Radius of Convergence

maths ✒ radius-of-convergence

Given a power series $ \Sigma a_n z^n $,
the radius of convergence $ R = sup \{ ~ z ~ | ~ \Sigma ~ a_n z^n ~ \mbox{convergent} ~ \} $.

If $ \Sigma ~ a_n z^n ~ \mbox{convergent} ~ ~ \forall z $, then we write $ R = \infty $.

Convergent within the radius of convergence

If $ |z| < |y| $ and $ a_n y^n ~ \mbox{convergent} $ then $ a_n z^n ~ \mbox{convergent} $.

Choose p such that $ \frac {|x|} {|y|} < p < 1 $.

As $ a_n z^n ~ \mbox{convergent} $, $ a_n z^n \to 0 $ so
$ \exists N \mbox{s.t.} \forall n \ge N, ~ a_n z^n < 1 $.

Then $ \forall n \ge N, | a_n y^n | = | a_n z^n | {\left | \frac {y^n} {z^n} \right |} < p^n $.

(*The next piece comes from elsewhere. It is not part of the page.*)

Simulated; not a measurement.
{"formula": "Cu2HgSnSeS3", "space_group": "Cm", "property": "point defect", "of": {"defect": "Co on Sn's site"}, "method": {"name": "HSE06 supercell at one k-point, with the atoms held where r²SCAN left them after a search in PBEsol, and corrected for its size", "program": "VASP 6.6.1, with our DFT code for the band gap and the permittivities, and pydefect 0.10.1 for the correction", "known_error": "Twelve levels of V to Ni in five semiconductors, none an oxide or halide, lay 0.2 eV too near the valence band on average and up to 0.75; those tests had no host whose gap r²SCAN closes."}, "notes": ["Charges from +1 to −3 were calculated, in a supercell of 48 atoms whose images lie 10.5 Å apart. There, at one mean-value k-point, away from Γ, VASP relaxed 25 defect structures with PBEsol, and then, with r²SCAN, the best at each charge that the defect held. A relaxation stops, often at its first step in the second functional, once it is predicted to gain under 4 meV more in the first or 8 meV in the second, and that gain is counted. One that runs out of steps may have up to 50 meV left. The size correction (after Kumagai and Oba) uses a static permittivity of 14.2 to 17.0 by axis, from our DFT code's perturbation theory with r²SCAN. That functional gives this crystal next to no gap, so the permittivity is a rough one, from a coarse k-mesh that avoids the points of high symmetry.", "Where Co has a partly filled d or f shell, its levels are less sure, since its structures and spins come from semilocal functionals, and a hybrid too can misplace such a shell.", "Only the nearest neighbours are listed, so longer bonds may be left out.", "The remaining notes are on the crystal's structure and ground state.", "r²SCAN puts Cu's and Ag's filled d levels too high, so such a compound's gap is typically 0.6 to 1.1 eV too narrow, and can close."], "caution": "Some of these results are doubtful; see the notes after them.", "structure": {"cell": {"a": 7.993, "b": 7.996, "c": 6.811, "beta": 125.59}, "sites": [["Cu", "4b", 0, 0.2354, 0], ["Hg", "2a", 0.4927, 0, 0.4815], ["Sn", "2a", 0.9855, 0, 0.4834], ["Se", "2a", 0.3779, 0, 0.7762], ["S", "2a", 0.8892, 0, 0.7654], ["S", "4b", 0.351, 0.2607, 0.2053]], "relaxed_in": "r²SCAN", "starting_structure": "a calculated one from the Open Quantum Materials Database"}, "values": {"host_band_gap_eV": 0.62, "further_charges_may_be_stable": true}, "ground_state": {"method": "r²SCAN", "program": "our DFT code", "energy_above_hull_meV_per_atom": 26, "magnetic_order": "none"}, "notes_on_the_results": {"notes": ["VASP then ran HSE06 on five of the defect's structures and on the perfect cell, with the atoms held. Those are the states that were stable in r²SCAN or might become so, with any other spin that lay lowest in PBEsol but that neither of the two could hold, and the hybrid hasn't tested any other charge. The valence-band top is the perfect cell's highest level, moved by r²SCAN's step from its k-point to the true top, and the gap of 0.6 eV is HSE06's by our DFT code. Spin–orbit coupling is left out, and may narrow that gap by up to a few tenths of an eV.", "As the Fermi level rises through the gap, the defect's charge goes from 0 to −1, then −2. (0/−1) isn't settled: at a charge of 0, a further hole may well be held like the one before it, but this method can't show by how much. (−1/−2) lies 0.23 eV above the valence-band top and 0.39 eV below the conduction-band bottom. It isn't known whether the defect can turn positive.", "Counting from the valence-band top, the study from r²SCAN's energies, in the same gap, has (+1/−1) at 0.37 eV.", "At a charge of −1, with four unpaired electrons and 71% of the atoms' spin on one Co, it has 3 S at 2.26 Å and 1 Se at 2.39 Å, where Sn had 3 S at 2.45 Å and 1 Se at 2.56 Å. At a charge of −2, with three unpaired electrons and 90% of the atoms' spin on one Co, it has 3 S at 2.28 Å and 1 Se at 2.42 Å, where Sn had 3 S at 2.45 Å and 1 Se at 2.56 Å.", "In HSE06 some of the charge is in a band at a charge of 0 and −3, so those are left out.", "At a charge of −1, HSE06 leaves a force of 0.7 eV/Å, net of any in the perfect cell, on an atom, so that state might gain up to some tenths of an eV by relaxing.", "These further numbers aren't settled. A state at a charge of 0 isn't counted, since some of the charge is in a band. If it is counted, then by HSE06's own states, at +1, 0, −1, −2 and −3, (0/−1) lies 0.17 eV above the valence-band top. The energy of so spread a hole depends on the cell. At its one k-point, the perfect crystal's highest filled level lies 0.14 eV below the valence-band top, and the hole gains up to 0.12 eV by exchange with itself.", "In r²SCAN the crystal's bands meet or nearly do, so its step to the valence-band top is rough."]}, "run_times": {"this_property": ["Our DFT code, r²SCAN single point (8 atoms, 60 k-points): 6 s on 4 vCPUs (AMD EPYC).", "Our DFT code, HSE06 single point with band energies, 2 runs (8 atoms, 80 k-points): 1.7 min (bands at 5 k-points) and 2.6 min (bands at 2 k-points) on 16 vCPUs (Intel Xeon).", "Our DFT code, HSE06 single point (8 atoms, 80 k-points): 80 s on 16 vCPUs (Intel Xeon).", "Our DFT code, r²SCAN single point with band energies (8 atoms, 5×5×5 k-mesh, bands at 4 k-points): 12 s on 4 vCPUs (AMD EPYC).", "Our DFT code, r²SCAN DFPT permittivity and Born charges with their ground state (8 atoms, 48 k-points): 3.1 min on 16 vCPUs (Intel Xeon).", "Our DFT code, r²SCAN DFPT Γ-point phonons with their ground state (8 atoms, 48 k-points): 11 min on 16 vCPUs (Intel Xeon).", "pydefect, finite-size charge corrections, 31 runs: 2 to 4 s each on 4 vCPUs, summing to 69 s.", "Its runs, timed or not, include those on the perfect crystal, and the semilocal search for the defect's structures."]}}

Then by the Comparison Test on the series $ p^N + p^{N+1} + ... $ the N-tail of $ a_n y^n $ is absolutely convergent.

Therefore $ a_n y^n $ is convergent.

If $ |z| < R $ then $ a_n z^n ~ \mbox{convergent} $.

By the definition of the supremum, there $ \exists y \in (|z|, R) $ such that the power series is convergent at y.

Then apply the above argument to z and y.